Exercise requirements ->
According to the passage on GCSE reform in maths, how many months into delivering the new GCSE is the writer?

(Passage to read)

23 May 2016

GCSE reform - will it work?

Nine months into delivering the new GCSE and I'm starting to wonder if these reforms are going to work. The Government wants to raise standards in maths education so that England can 'win the global PISA race'. But global league table dominance is not our country's only aim. The Government is also trying to increase the quality and quantity of students taking maths at A level. This, apparently, will make the country 'more productive' and increase our students' earning potential. These aims do not sit well with teachers, but we all agree that there is room for improvement in maths education. We want what's best for our students, and for future generations.

The Government's mechanisms for raising standards in mathematics education are:
1. Supporting teachers to improve the quality of teaching.
2. Increasing the amount of time spent teaching maths.
3. Increasing the amount of content on the GCSE specification.
4. Increasing the level of challenge in GCSE exams.

So is it working?

(End Passage to read)
(Given material)

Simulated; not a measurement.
{"formula": "BS", "space_group": "P-3m1", "property": "one free layer's structure and bands, and the energy to peel it off the crystal", "method": {"name": "r²SCAN+rVV10, with HSE06 for the gap that is marked so", "program": "dft", "known_error": "In our tests its exfoliation energies lay within the wide scatter of measurements for three crystals and 35% under the one measurement for a fourth, the gaps of 11 monolayers were on average a fifth narrower than tunnelling spectra give on a substrate (which itself narrows them), and the ionisation energies of three dichalcogenides were within 0.15 eV of the usual values on a substrate, so that with the narrow gaps their affinities came out 0.4 to 0.6 eV too large, while wide-gap BN's ionisation energy was 1.5 eV too small. Those tests were all without HSE06."}, "notes": ["Here k is in the reciprocal vectors of the layer's cell.", "The layer's values leave out spin–orbit coupling.", "The shortest contact between the crystal's layers is S–S.", "The layer was relaxed with about 14 Å of vacuum between its images, keeping its symmetry, and wasn't tested for distortions or unstable vibrations. Its cell is converged to about 0.3% by its stress, with any steps made between relaxations in fixed cells.", "The space group and the ground state are the bulk crystal's, as are the sizes of the errors in the later notes, though their warnings about the method hold for the layer too.", "The remaining notes are on the crystal's structure and ground state.", "The gap in r²SCAN+rVV10 is typically 20 to 30% too narrow, by our tests."], "caution": "Some of these results are doubtful; see the notes after them.", "structure": {"free_layer": {"layer_group_in_its_standard_setting": "p-3m1", "cell": {"a": 3.051, "b": 3.051, "gamma": 120.0}, "columns": ["element", "x", "y", "height_Å"], "atoms": [["B", 0.0, 0.0, -0.849], ["B", 0.0, 0.0, 0.849], ["S", 0.3333, 0.6667, -1.684], ["S", 0.6667, 0.3333, 1.684]], "relaxed_in": "r²SCAN+rVV10"}, "bulk_crystal": {"cell": {"a": 3.051, "c": 6.908}, "sites": [["B", "2c", 0, 0, 0.1229], ["S", "2d", "1/3", "2/3", 0.2437]], "relaxed_in": "r²SCAN+rVV10", "starting_structure": "a calculated one from the Alexandria database"}}, "values": {"exfoliation_energy_meV_per_Å2": 16.7, "exfoliation_energy_meV_per_atom": 34, "exfoliation_energy_from_a_better_stacking_meV_per_Å2": 18.2, "layer_band_gap_eV": 3.24, "layer_gap_is_direct": false, "layer_least_direct_gap_eV": 3.82, "layer_valence_top_at": "a point near k = (0.05, 0.03)", "layer_conduction_bottom_at": "M", "layer_band_gap_hse06_eV": 3.98, "layer_ionisation_energy_eV": 6.13, "layer_electron_affinity_eV": 2.88, "layer_magnetic_order": "none", "layer_thickness_between_outermost_nuclei_Å": 3.37, "layer_strain_when_freed_percent": 0.0, "layer_spacing_in_the_crystal_Å": 6.91, "shortest_contact_between_layers_Å": 3.95}, "ground_state": {"method": "r²SCAN+rVV10", "program": "dft", "energy_above_hull_meV_per_atom": 0, "magnetic_order": "none"}, "notes_on_the_results": {"notes": ["By an estimate from runs of rigid layers, the crystal would gain 1.4 meV/Å² by sliding its layers to another stacking.", "Where the edges lie is less sure than the gap, since other valleys may come close.", "In HSE06, by the DFT code, at the same positions and without spin–orbit coupling, the layer's gap is 3.98 eV, indirect by 0.61 eV. The crystal's gap in HSE06 is 3.03 eV."]}, "run_times": {"this_property": ["r²SCAN+rVV10 single point, 6 runs (4 atoms): from 4 s to 6 s (both of those: 256 k-points) on 4 vCPUs (AMD EPYC), summing to 28 s.", "r²SCAN+rVV10 relaxation in a fixed cell, 2 runs (4 atoms, 64 k-points, cell with vacuum): 6 s (2 steps) and 6 s (3 steps) on 4 vCPUs (AMD EPYC).", "r²SCAN+rVV10 single point with band energies, 3 runs (4 atoms, 64 k-points, cell with vacuum): from 5 s (bands at 12 k-points) to 8 s (bands at 71 k-points) on 4 vCPUs (AMD EPYC), summing to 19 s.", "HSE06 single point with band energies, 3 runs (4 atoms): from 6 s (36 k-points, bands at 3 k-points, cell with vacuum) to 8 s (243 k-points, bands at 2 k-points) on 16 vCPUs (AMD EPYC), summing to 22 s.", "Together these used 9.8 vCPU-minutes."]}}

(End Given material)

Response box ->
The writer is nine months into delivering the new GCSE.